[MERGE] [BUG #165061] Force http.readv() to a maximum number of range requests.

Thu Nov 29 15:58:06 GMT 2007

>>>>> "john" == John Arbash Meinel <john at arbash-meinel.com> writes:

    john> Vincent Ladeuil wrote:
    >>>>>>> "robert" == Robert Collins <robertc at robertcollins.net> writes:
    >> 
    robert> Robert Collins has voted resubmit.
    robert> Status is now: Resubmit
    robert> Comment:
    robert> I think its better to make many requests that to ask for more
    robert> data than the fudge factor requires.
    >> 
    >> Agreed.
    >> 
    robert> That is:
    robert> http._readv
    robert> for group in xrange(len(offsets), max_ranges):
    robert> for result in self._do_readv(offsets[group *
    robert> max_ranges:(group+1 * max_ranges)):
    robert> yield result
    >> 
    >> Except two details invalidate this simple solution:
    >> 
    >> - out of order offsets (but jam pointed me to sftp to handle
    >> that, with a risk of buffering too much but the consensus is 
    >> that packs should not suffer from that), 
    >> 
    >> - transient errors handling (this bug showed us that the whole
    >> file can and will be downloaded which should avoided when
    >> possible).

++++++++++

_TASK OBJECTIVE_.
Please answer from the mailing-list post above: what status did Robert Collins set when he voted?

++++++++++

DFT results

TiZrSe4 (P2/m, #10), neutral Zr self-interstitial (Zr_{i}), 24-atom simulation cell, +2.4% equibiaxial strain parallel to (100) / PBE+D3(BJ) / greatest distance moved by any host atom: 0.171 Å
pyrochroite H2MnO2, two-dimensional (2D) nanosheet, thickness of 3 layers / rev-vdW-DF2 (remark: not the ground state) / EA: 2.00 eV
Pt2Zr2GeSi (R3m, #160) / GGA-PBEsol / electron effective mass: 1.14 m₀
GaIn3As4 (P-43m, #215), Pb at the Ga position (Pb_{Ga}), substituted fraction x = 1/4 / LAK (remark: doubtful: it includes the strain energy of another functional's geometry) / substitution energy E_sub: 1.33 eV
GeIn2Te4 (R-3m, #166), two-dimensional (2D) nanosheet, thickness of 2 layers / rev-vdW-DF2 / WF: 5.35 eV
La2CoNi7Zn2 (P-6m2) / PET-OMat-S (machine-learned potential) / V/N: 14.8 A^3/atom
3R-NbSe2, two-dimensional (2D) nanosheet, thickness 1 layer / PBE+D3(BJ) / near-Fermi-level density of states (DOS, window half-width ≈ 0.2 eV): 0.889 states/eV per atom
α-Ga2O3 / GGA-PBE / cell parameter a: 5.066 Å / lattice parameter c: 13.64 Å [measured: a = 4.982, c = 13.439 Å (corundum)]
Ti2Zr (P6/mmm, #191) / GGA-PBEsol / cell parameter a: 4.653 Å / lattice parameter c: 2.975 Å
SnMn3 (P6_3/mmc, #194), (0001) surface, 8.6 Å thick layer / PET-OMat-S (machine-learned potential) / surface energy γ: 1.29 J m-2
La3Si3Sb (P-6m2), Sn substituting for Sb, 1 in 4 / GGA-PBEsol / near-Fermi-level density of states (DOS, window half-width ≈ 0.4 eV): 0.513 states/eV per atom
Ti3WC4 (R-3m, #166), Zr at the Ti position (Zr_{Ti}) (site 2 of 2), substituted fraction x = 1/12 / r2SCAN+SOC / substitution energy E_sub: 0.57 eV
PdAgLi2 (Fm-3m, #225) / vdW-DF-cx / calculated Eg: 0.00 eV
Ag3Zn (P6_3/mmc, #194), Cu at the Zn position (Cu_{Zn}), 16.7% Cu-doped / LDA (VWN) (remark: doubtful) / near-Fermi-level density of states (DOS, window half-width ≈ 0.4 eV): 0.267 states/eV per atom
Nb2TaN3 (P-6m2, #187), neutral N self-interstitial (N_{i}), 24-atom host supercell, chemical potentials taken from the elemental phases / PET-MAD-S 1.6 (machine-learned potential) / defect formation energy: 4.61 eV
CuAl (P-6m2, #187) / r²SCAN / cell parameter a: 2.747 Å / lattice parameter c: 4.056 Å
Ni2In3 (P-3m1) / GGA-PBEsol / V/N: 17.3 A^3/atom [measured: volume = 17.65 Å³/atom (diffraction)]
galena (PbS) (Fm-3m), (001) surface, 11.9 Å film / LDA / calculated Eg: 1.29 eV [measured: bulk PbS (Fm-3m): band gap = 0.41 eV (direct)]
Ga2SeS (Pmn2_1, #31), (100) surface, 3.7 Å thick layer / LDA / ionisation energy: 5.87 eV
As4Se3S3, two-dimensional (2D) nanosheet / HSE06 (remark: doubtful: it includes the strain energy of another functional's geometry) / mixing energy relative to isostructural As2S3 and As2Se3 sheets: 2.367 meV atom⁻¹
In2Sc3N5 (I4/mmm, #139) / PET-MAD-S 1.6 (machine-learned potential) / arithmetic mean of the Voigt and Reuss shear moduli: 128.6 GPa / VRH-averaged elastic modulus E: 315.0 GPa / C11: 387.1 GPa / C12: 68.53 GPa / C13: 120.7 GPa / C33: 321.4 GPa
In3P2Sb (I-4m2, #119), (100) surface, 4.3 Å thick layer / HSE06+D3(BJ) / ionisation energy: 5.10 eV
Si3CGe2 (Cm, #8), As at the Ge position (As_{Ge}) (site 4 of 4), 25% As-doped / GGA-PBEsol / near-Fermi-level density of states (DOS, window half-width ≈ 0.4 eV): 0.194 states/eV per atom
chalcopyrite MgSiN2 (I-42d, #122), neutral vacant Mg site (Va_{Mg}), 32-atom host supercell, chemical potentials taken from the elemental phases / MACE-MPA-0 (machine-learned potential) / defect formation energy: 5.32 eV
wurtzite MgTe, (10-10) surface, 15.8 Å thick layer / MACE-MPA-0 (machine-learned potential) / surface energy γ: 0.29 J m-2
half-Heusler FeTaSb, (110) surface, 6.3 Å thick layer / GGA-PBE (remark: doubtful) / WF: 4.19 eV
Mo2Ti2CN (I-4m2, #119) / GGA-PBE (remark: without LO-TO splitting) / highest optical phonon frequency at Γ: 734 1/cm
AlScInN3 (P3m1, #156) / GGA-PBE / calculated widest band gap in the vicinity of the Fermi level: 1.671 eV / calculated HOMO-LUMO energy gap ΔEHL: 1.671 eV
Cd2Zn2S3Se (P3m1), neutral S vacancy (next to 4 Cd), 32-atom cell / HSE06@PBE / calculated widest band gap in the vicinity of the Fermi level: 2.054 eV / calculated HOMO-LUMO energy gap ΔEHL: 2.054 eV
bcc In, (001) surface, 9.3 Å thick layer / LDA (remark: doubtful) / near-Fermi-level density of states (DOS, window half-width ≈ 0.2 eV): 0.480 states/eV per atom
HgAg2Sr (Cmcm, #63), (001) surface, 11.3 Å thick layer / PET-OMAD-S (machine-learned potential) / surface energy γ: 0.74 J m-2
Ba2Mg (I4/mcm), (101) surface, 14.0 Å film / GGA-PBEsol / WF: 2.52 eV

++++++++++

_ANSWER TO THE PROBLEM_.
Resubmit.